As a student at the Harvard Business School, Bom Kim asked his entrepreneurship professor if he should drop put of school to do a startup. The professor told him no. But Kim dropped out anyway, and it was the best move of his life.
Now he is chief executive and founder of Korean e-commerce site Coupang. Kim (pictured) started Coupang in 2010 as a kind of daily deals e-commerce site, before Groupon hit it big in the U.S. Now the company has seen torrid growth and has a revenue run-rate of $600 million in revenues.
Coupang has expanded beyond deals to physical e-commerce and is now the fifth-most-visited e-commerce site in South Korea.
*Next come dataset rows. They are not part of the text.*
formula & space group & method & result \\
\hline
Rb$_3$AsO$_3$S & P2$_1$/m, #11 & DFT-r2SCAN & mean Bader charge (Rb) 0.85 e; mean Bader charge (As) 2.40 e; mean Bader charge (O) -1.30 e; mean Bader charge (S) -1.05 e \\
cubic lead(II) fluoride & - & DFT-r2SCAN & mean Bader charge (Pb) 1.62 e; mean Bader charge (F) -0.81 e \\
MnCr$_2$VTe$_6$ & R3, #146 & r2SCAN+rVV10 & mean Bader charge (Mn) 0.93 e; mean Bader charge (Cr) 0.99 e; mean Bader charge (V) 1.12 e; mean Bader charge (Te) -0.67 e \\
Cu5Al & Cmmm & DFT-r2SCAN & mean Bader charge (Cu) -0.33 e; mean Bader charge (Al) 1.65 e \\
Sm$_2$Mn$_2$Fe$_{15}$ & R$\bar{3}$m, #166 & DFT-r2SCAN & mean Bader charge (Sm) 1.45 e; mean Bader charge (Mn) 0.33 e; mean Bader charge (Fe) -0.24 e \\
Ti$_2$Rh$_2$BiSb & Pm, #6 & DFT-r2SCAN & mean Bader charge (Ti) 1.45 e; mean Bader charge (Rh) -1.31 e; mean Bader charge (Bi) -0.16 e; mean Bader charge (Sb) -0.13 e \\
CaScMg$_6$ & P4/mmm, #123 & DFT-r2SCAN & mean Bader charge (Ca) 1.19 e; mean Bader charge (Sc) 0.85 e; mean Bader charge (Mg) -0.34 e \\
BaNiNpSe$_3$ & Cmcm, #63 & r2SCAN+rVV10 & mean Bader charge (Ba) 1.42 e; mean Bader charge (Ni) 0.22 e; mean Bader charge (Np) 1.74 e; mean Bader charge (Se) -1.13 e \\
Mg$_7$Zr & P$\bar{6}$m2, #187 & DFT-r2SCAN & mean Bader charge (Mg) 0.79 e; mean Bader charge (Zr) -4.92 e \\
Sr$_3$Ta$_6$Si$_4$O$_{26}$ & P$\bar{6}$2m, #189 & DFT-r2SCAN & mean Bader charge (Sr) 1.71 e; mean Bader charge (Ta) 3.10 e; mean Bader charge (Si) 3.34 e; mean Bader charge (O) -1.43 e \\
YFeW$_2$O$_8$ & P$\bar{1}$, #2 & r2SCAN+U & mean Bader charge (Y) 2.29 e; mean Bader charge (Fe) 1.52 e; mean Bader charge (W) 3.01 e; mean Bader charge (O) -1.23 e \\
ordered Hf$_{0.75}$Zr$_{0.25}$O$_2$ & I$\bar{4}$2m, #121 & DFT-r2SCAN & mean Bader charge (Hf) 2.74 e; mean Bader charge (Zr) 2.70 e; mean Bader charge (O) -1.37 e \\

Pd4Si3Ge (space group Pm) was studied in PBEsol, where its mean distance from Si to its 8 nearest neighbours equals 2.580 Å and its mean distance from Ge to its 8 nearest neighbours equals 2.618 Å.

Computed values

monoclinic AlCuSeS (#6) | r²SCAN | mean electron effective mass 0.59 m_e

But in a presentation at Altos Ventures’ conference in Half Moon Bay, Calif., Kim said that is a big deal because of the unique characteristics of Korea as a market.
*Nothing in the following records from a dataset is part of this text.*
Calculated properties

| crystal | symmetry | case | method | result |
|---|---|---|---|---|
| Co<sub>2</sub>Mn<sub>3</sub>O<sub>8</sub> | Pmn2<sub>1</sub>, #31 | element: O, u: Mn 0.7 | r2SCAN+U with 0.7 eV on Mn | energy to create one oxygen vacancy on a crystal facet 2.40 eV |
| FeCd<sub>3</sub>In<sub>8</sub>Sn<sub>4</sub>As<sub>16</sub> | I-4m2, #119 | - | r2SCAN+rVV10 | bulk modulus K 60 GPa |
| rocksalt MgTe | - | - | r2SCAN+rVV10 | bulk modulus K 52 GPa |
| MgSc<sub>2</sub>O<sub>4</sub> | Fd-3m, #227 | - | the study of doping limits (r2SCAN, against HSE06's band edges) | n-type doping limit (E<sub>CBM</sub> − E<sub>F</sub>) 0.58 eV; p-type Fermi level limit above E<sub>v</sub> 2.01 eV |
| V<sub>72</sub>MnGe<sub>23</sub>N<sub>24</sub> | Fmm2, #42 | - | r2SCAN meta-GGA | D<sub>calc</sub> 6.73 g/cc; E<sub>hull</sub> (compound itself excluded from the hull) 19 meV per atom; cohesive energy per atom 5.33 eV per atom; density of states at the Fermi level 0.62 per eV per atom |
| Ir<sub>3</sub>Si<sub>5</sub> | P2<sub>1</sub>/c, #14 | Mn in an interstitial position | the study of a defect (r2SCAN, against HSE06's band edges) | ΔE<sub>f</sub> of the interstitial (E<sub>F</sub> at mid-gap, μ of the pure element) 0.88 eV |
| AgAl5Se8 | F-43m | - | r2SCAN meta-GGA | D<sub>calc</sub> 4.74 g/cc; E<sub>hull</sub> (compound itself excluded from the hull) 57 meV per atom; cohesive energy per atom 3.81 eV per atom |
| La<sub>2</sub>MgNi<sub>9</sub> | R3m, #160 | - | r2SCAN meta-GGA | bulk modulus K 129 GPa |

First-principles data

Compound  Space group  Theory  Remark  Total magnetic moment per atom [μ_B/atom]
Bi3 Nb1 O8  Pc, monoclinic  r2SCAN+rVV10  -  0.00
Bi1 In1 Ni2 O6  R3, rhombohedral  r2SCAN+U  -  0.00
PrHoTe2  R3m  r2SCAN+rVV10  4f moments left out  0.00
Al2 Cu2 Se3 Te1  C2, monoclinic  HSE06  -  0.00
Bi2 O6 Sr1  P-31m, trigonal  HSE06+D3  -  0.00
Cu1 In5 Se8  P-42m, tetragonal  r2SCAN  -  0.00
In1 Sm2 Te1  Cmcm, orthorhombic  r2SCAN  4f moments left out  0.00
Be2 Hg1 Se4 Zn1  I-42m, tetragonal  r2SCAN+rVV10  -  0.00
NiAs-type CrSb  P63/mmc  r2SCAN  -  0.00
AlB2-type vanadium diboride  P6/mmm, hexagonal  r2SCAN  -  0.00
Pd4 Ti3  R-3, rhombohedral  r2SCAN  -  0.00
Zr2Nb2C3  R-3m  r2SCAN+rVV10  -  0.00
Ga3 Mg1 Pr1  Cmcm, orthorhombic  r2SCAN  4f moments left out  0.00
Be1 Ge1 N2  I-42d, tetragonal  r2SCAN+U  -  0.00
Ag2CdSiTe3Se  Cm  HSE06  -  0.00
Cd2SnSiP4  I-4  HSE06  -  0.00
Zr3HgO  Cmcm  r2SCAN+rVV10  -  0.00
Nd1 Ni1 Pt2 Si1  P4mm, tetragonal  r2SCAN  4f moments left out  0.00
In6 Pd1 Sn2  C2, monoclinic  r2SCAN+rVV10  -  0.00
Y3SiN2  P63/mmc  r2SCAN  -  0.00
Hf(CN2)2  Pbcn  r2SCAN+rVV10  -  0.00
tetragonal lanthanum vanadate  -  HSE06  -  0.00
Na1 Pb4 S5  I4/m, tetragonal  r2SCAN+rVV10  -  0.00
Mn1 Ta1  Pm-3m, cubic  r2SCAN  -  0.00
Calculated properties

DFT (r2SCAN) run on HoCu₄Cd (No. 216), (110) surface, terminated by half a plane of Cu over HoCu₂Cd finished: work function Φ = 4.21 eV
r2SCAN with HSE06 band edges run on Ga₃AlN₄ (No. 215), N antisite on the Ga site, growth conditions most conducive to defect formation finished: formation energy with the Fermi level at midgap = 8.97 eV
PBE0 run on rhombohedral perovskite LaAlO₃, defect pair of N on the O site and an O vacancy defect finished: pairing energy (positive if bound) for (N_O-Vac_O)••• from N_O• + Vac_O•• = 0.35 eV, pairing energy (positive if bound) for (N_O-Vac_O)•• from N_O× + Vac_O•• = 0.39 eV, pairing energy (positive if bound) for (N_O-Vac_O)• from N_O′ + Vac_O•• = 0.58 eV, pairing energy (positive if bound) for (N_O-Vac_O)× from N_O′ + Vac_O• = 0.36 eV, pairing energy (positive if bound) for (N_O-Vac_O)′ from N_O′ + Vac_O× = 0.17 eV
hybrid DFT (HSE06) run on CsSbO₂ (No. 15), (110) surface, terminated by Cs over O, from the bulk band edges finished: EA = 0.22 eV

## TlDyS₂ [R3̄m]
G0W0 with the Wannier-Mott model (from r2SCAN) results
remark: with the binding by the Wannier-Mott model
lowest direct exciton energy (G0W0+BSE): 3.65 eV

Simulation summary

Compound & Case & Functional & Remark & Result \\
\hline
organosilicate glass (SiCOH) with CH3/Si = 2/3 (Si$_{27}$C$_{18}$O$_{45}$H$_{54}$ model) & reaction Si-CH3 + H2O → Si-OH + CH4 of one molecule with one Si-CH3 bond, at one 1.84 Å bond picked as typical, with the attacked Si bonded to 3 O and 1 C, and the leaving C to 3 H and 1 Si at angles of 110°, 111° and 111° to the bond & transition-state theory on r²SCAN+rVV10 & not checked against measurements; the glass is a bond-switching model; no tunnelling or back reaction & log10 of the prefactor in s⁻¹ (including the zero-point term, 900 °C) 11.0 \\
hydrogenated amorphous silicon carbonitride (SiCN:H) with 39% H (modelled as Si36N22C28H54) & reaction Si-C + H2 → Si-H + H-C of one molecule with one Si-C bond, at one 1.92 Å bond picked for a low transition state, with the attacked Si bonded to 2 N and 2 C, and the leaving C to 1 H and 3 Si at angles of 93°, 102° and 146° to the bond & transition-state theory on r²SCAN+rVV10 & not checked against measurements; the glass is a bond-switching model; other bonds change too; no tunnelling or back reaction & log10 of the prefactor in s⁻¹ (including the zero-point term, 25 °C) 9.5; log10 of the rate constant in s⁻¹ (once the molecule is beside the bond, 400 °C) -4.6; log10 of the rate per bond in s⁻¹ (in equilibrium with the gas at 1 bar, 400 °C) -6.9; log10 of the prefactor in s⁻¹ (including the zero-point term, 400 °C) 9.4; log10 of the rate constant in s⁻¹ (once the molecule is beside the bond, 900 °C) 1.2; log10 of the rate per bond in s⁻¹ (in equilibrium with the gas at 1 bar, 900 °C) -1.1 \\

He noted that the country is very dense, with 50 million people living in the habitable areas of Korea that are about the size of Massachusetts. About 75 percent of Koreans live in an urban area with more than 500,000 people in the city. That means that making deliveries to people is cheap and easy. The country also has 95 percent broadband penetration, and its e-commerce market is the sixth-largest in the world, forecast to grow from $24 billion in 2011 to $45 billion in 2015.
Korea is also pretty allergic to outside tech companies. Groupon has spent tens of millions of dollars in the market but is about a fifth the size of Coupang in terms of revenues, Kim said. Google has just a few percent of the search market.
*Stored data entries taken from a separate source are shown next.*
tetragonal Pd8Sb (I4/mmm) by r²SCAN → lightness (L*) 85, CIELAB red-green coordinate a* 0.00, yellowness (b*) 5, chroma in the CIE L*a*b* colour space 5
Y4PtTe2S (P2/m) by r²SCAN+rVV10 → lightness (L*) 57, CIELAB red-green coordinate a* 1, yellowness (b*) -4, chroma in the CIE L*a*b* colour space 4
tetragonal La2RhCu3Sb4 (P-4m2) by r²SCAN → lightness (L*) 77, CIELAB red-green coordinate a* 1, yellowness (b*) 3, chroma in the CIE L*a*b* colour space 3
monoclinic Ni2GaAs (P2_1/c) by r²SCAN → lightness (L*) 78, CIELAB red-green coordinate a* 1, yellowness (b*) 5, chroma in the CIE L*a*b* colour space 5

First-principles data

Q: What does SCAN give for CuAgLiPS4 (Aem2) (remark: doubtful: it includes the strain energy of another functional's geometry)?
A: The energy of mixing from Ag2CuPS4 and Li2CuPS4 in the Aem2 structure is 2.672 meV/atom.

- Hf2ZrS3Se3 (P3m1, no. 156), at 2 GPa: optB86b-vdW (remark: doubtful: the gap is so narrow that the bands may be crossed or inverted) theoretical band-gap energy 0.1 eV
- BaZrO3 (Imma, no. 74): AM05 theoretical band-gap energy 3.1 eV; vs expt.: BaZrO3 (Pm-3m): band gap 5.1 eV (powder, UV-vis diffuse reflectance)
- rocksalt ZnSe: LDA (VWN) theoretical band-gap energy 0.0 eV; vs expt.: ZnSe (sphalerite, F-43m): band gap 2.58 eV (at Γ)
- CrB (Cmcm), +3.6% shear strain between [100] and [010]: DFT (PBEsol) theoretical band-gap energy 0.0 eV; vs expt.: unstrained CrB (orthorhombic, Bf type, Cmcm): band gap 0 eV (metallic, no gap)
- PtAu3 (C2/m, no. 12), +1.2% biaxial strain in the (001) plane: HISS+SOC theoretical band-gap energy 0.0 eV
- Al5P3Sb2 (R3m, no. 160): HISS theoretical band-gap energy 1.2 eV
- wurtzite BeS (P63mc, no. 186), at 4.5 GPa: HSEsol theoretical band-gap energy 4.3 eV; vs expt.: BeS (F-43m) at ambient pressure: band gap 5.5 eV
- NbMn4In (F-43m): HSE12s theoretical band-gap energy 0.0 eV
- GaAl3P3As (Pmm2, no. 25): r2SCAN meta-GGA theoretical band-gap energy 1.7 eV
- Rb4TeSeS4 (Cm, no. 8), on the lattice of Cs4TeSeS4: HSE06 hybrid DFT theoretical band-gap energy 2.1 eV
- HfZrSn2Te8 (I-4m2, no. 119): HSE06 hybrid DFT theoretical band-gap energy 0.0 eV
- Ag2AuSn2 (P3m1, no. 156), at 3 GPa: HSE06 hybrid DFT theoretical band-gap energy 0.0 eV
- TiTa5C6 (P-3m1): r2SCAN meta-GGA theoretical band-gap energy 0.0 eV
- BaPd (R-3m): HSE06 hybrid DFT theoretical band-gap energy 0.0 eV
- Ac2YTl3Te6 (C2/m), -1% biaxial strain in the (010) plane: HSE06 hybrid DFT theoretical band-gap energy 1.5 eV
- Zr4TiIn (P4/mmm, no. 123): DFT-LDA theoretical band-gap energy 0.0 eV
- Cs2GeF2Cl4 (I4/mmm, no. 139): DD-RSH-CAM theoretical band-gap energy 7.2 eV
- FeSi2 (P4/mmm), -2% uniaxial strain along [001]: HSEsol theoretical band-gap energy 0.0 eV; vs expt.: unstrained FeSi2 (orthorhombic β, Cmce): band gap 0.85 eV (298 K, direct)
- LiZrPdIn (F-43m): HSE06 hybrid DFT theoretical band-gap energy 0.8 eV
- Ga3P2As (I-4m2, no. 119), -1% biaxial strain in the (001) plane: HSE06 hybrid DFT theoretical band-gap energy 2.1 eV
- Hf3Ir2Cu (P4/mmm): DFT (PBEsol) theoretical band-gap energy 0.0 eV
- Zr2As2O (C2/m, no. 12): HSE06 hybrid DFT theoretical band-gap energy 0.0 eV
- Li3MoS3F3 (R3, no. 146): DFT (PBEsol) theoretical band-gap energy 0.5 eV
- Fr5CuO2Po (P4/mmm, no. 123): LC-ωPBE theoretical band-gap energy 6.0 eV
- NaLiIn2Se4 (I-4, no. 82): HSE06 hybrid DFT theoretical band-gap energy 2.5 eV
- InGa2AsSb2 (P3m1), -3.6% biaxial strain in the (0001) plane, other dimensions held: HSE06 hybrid DFT theoretical band-gap energy 0.0 eV
- Sr2CN2BrI (Cm, no. 8): r2SCAN meta-GGA theoretical band-gap energy 4.5 eV
- rocksalt CsF (Fm-3m, no. 225), +1.6% uniaxial strain along [001], other dimensions held: HSE06@PBE theoretical band-gap energy 7.3 eV; vs expt.: unstrained CsF (rocksalt, Fm-3m): band gap 9.9 eV
- Be2Cd2HgTe5 (R3m, no. 160): HSE06 hybrid DFT theoretical band-gap energy 1.4 eV
- SnSb3 (Pmm2, no. 25): r2SCAN meta-GGA theoretical band-gap energy 0.0 eV
- Mg4Zn3O7 (I4/mmm, no. 139): revPBE0 theoretical band-gap energy 4.4 eV
- Ba6MoWO12 (R-3, no. 148): mBEEF theoretical band-gap energy 3.0 eV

DFT results

1. vacancy-ordered double perovskite Cs2SnCl6 (Fm-3m), (111) surface, 6.2 Å film: r²SCAN VBM depth below vacuum 7.13 eV
2. Mo2S3Se (#8), 2D sheet, 2 layers: LDA (remark: doubtful) VBM depth below vacuum 5.20 eV
3. silicon carbide (SiC) (#187), 2D sheet, 4 layers: PBE0@PBE (remark: doubtful) VBM depth below vacuum 6.03 eV [experimental value: SiC (cubic, F-43m): ionisation energy = 7 eV (photoemission threshold)]
4. In3TeSeS (#8), 2D sheet, 2 layers: LDA (remark: doubtful) VBM depth below vacuum 5.55 eV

Q: What does r2SCAN+rVV10 give for the (20-1) surface of SbTe2Se6 (space group C2/m) (ending in 3 Se over SbTe2)?
A: The E_surf is 0.17 J/m^2.

Q: What does r2SCAN give for the (0 0 1) surface of tulameenite (CuPt2Fe) (terminated by a half-occupied layer of FeCu over 2 Pt)?
A: The E_surf is 2.24 J/m^2.

Task: estimate the r2SCAN+U result for the (0 0 1) surface of monoclinic SrFePO4F2 (space group P2_1/c, no. 14) (terminated by O over O (out of SrPO), F, SrP (out of SrPO) and O2F).
Answer: E_surf 0.77 J/m^2

Q: What does r2SCAN+rVV10 give for the (1 0 0) surface of monoclinic Ga2Ba3Sb4 (space group C2/m, no. 12) (terminated by Sb over Ga)?
A: The E_surf is 0.63 J/m^2.

Task: estimate the r2SCAN result for the (1 0 0) surface of monoclinic Ir2La5 (space group C2/c, no. 15) (terminated by La over Ir).
Answer: E_surf 0.75 J/m^2

Task: estimate the r2SCAN+rVV10 result for the (001) surface of LaScSb (space group I4/mmm) (ending in La over Sb).
Answer: E_surf 0.81 J/m^2

Task: estimate the r2SCAN result for the (1 0 0) surface of rock salt ScN (terminated by ScN over ScN).
Answer: E_surf 1.36 J/m^2

Task: estimate the r2SCAN result for the (0 1 0) surface of orthorhombic Al2GeO5 (space group Cmcm, no. 63) (terminated by 2 O over 2 Al).
Answer: E_surf 1.48 J/m^2

Q: What does r2SCAN give for the (0 1 0) surface of orthorhombic AgAsF7 (space group Pnma, no. 62) (terminated by 2 F over AgAsF3)?
A: The E_surf is 0.11 J/m^2.

Q: What does r2SCAN+rVV10 give for the (1 3 1) surface of monoclinic La5CaTe6 (space group C2/m, no. 12) (terminated by La5CaTe6 over La5CaTe6)?
A: The E_surf is 0.57 J/m^2.

Q: What does r2SCAN give for the (1 1 0) surface of tetragonal GaFeMn (space group I4mm, no. 107) (terminated by GaFeMn over GaFeMn)?
A: The E_surf is 1.46 J/m^2.

Task: estimate the r2SCAN+U result for the (0 0 1) surface of monoclinic FeSrF5 (space group P2_1/c, no. 14) (terminated by F over F and F).
Answer: E_surf 0.48 J/m^2

Q: What does r2SCAN give for the (10-10) surface of Ba3Rh(CN)3 (space group P63/m) (ending in N over Ba)?
A: The E_surf is 0.48 J/m^2.

Task: estimate the r2SCAN result for the (10-10) surface of hexagonal Ni3Sc2Si (space group P6_3/mmc, no. 194) (terminated by Sc2Ni over 2 Ni).
Answer: E_surf 1.99 J/m^2

Task: estimate the r2SCAN+rVV10 result for the (1 1 -1) surface of monoclinic AgBS2 (space group C2/c, no. 15) (terminated by S over B).
Answer: E_surf 0.39 J/m^2

Q: What does r2SCAN give for the (1 0 0) surface of beta-GaAgO2 (terminated by O over Ga, AgO and AgGaO)?
A: The E_surf is 0.99 J/m^2.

“It’s like the Greece of Asia,” Kim said. “You can’t invade it from the outside.”
Altos Ventures invested in Coupang in August 2010, when the company had about $100,000 in revenues. Now it has 12 million subscribers, 732 employees, and 25,000 merchants selling goods on its marketplace. Besides Altos, investors include Maverick Capital and other seed investors.
“That’s a testament to the growth in the Korean market and how the social commerce space is hot,” Kim said. “We’ve done this by taking the best practices of the East and West.”
About 80 percent of the company’s business is the delivery of physical goods ordered via e-commerce sites. Most of the revenue is generated by people who visit the site every day. So take that, Harvard Business School.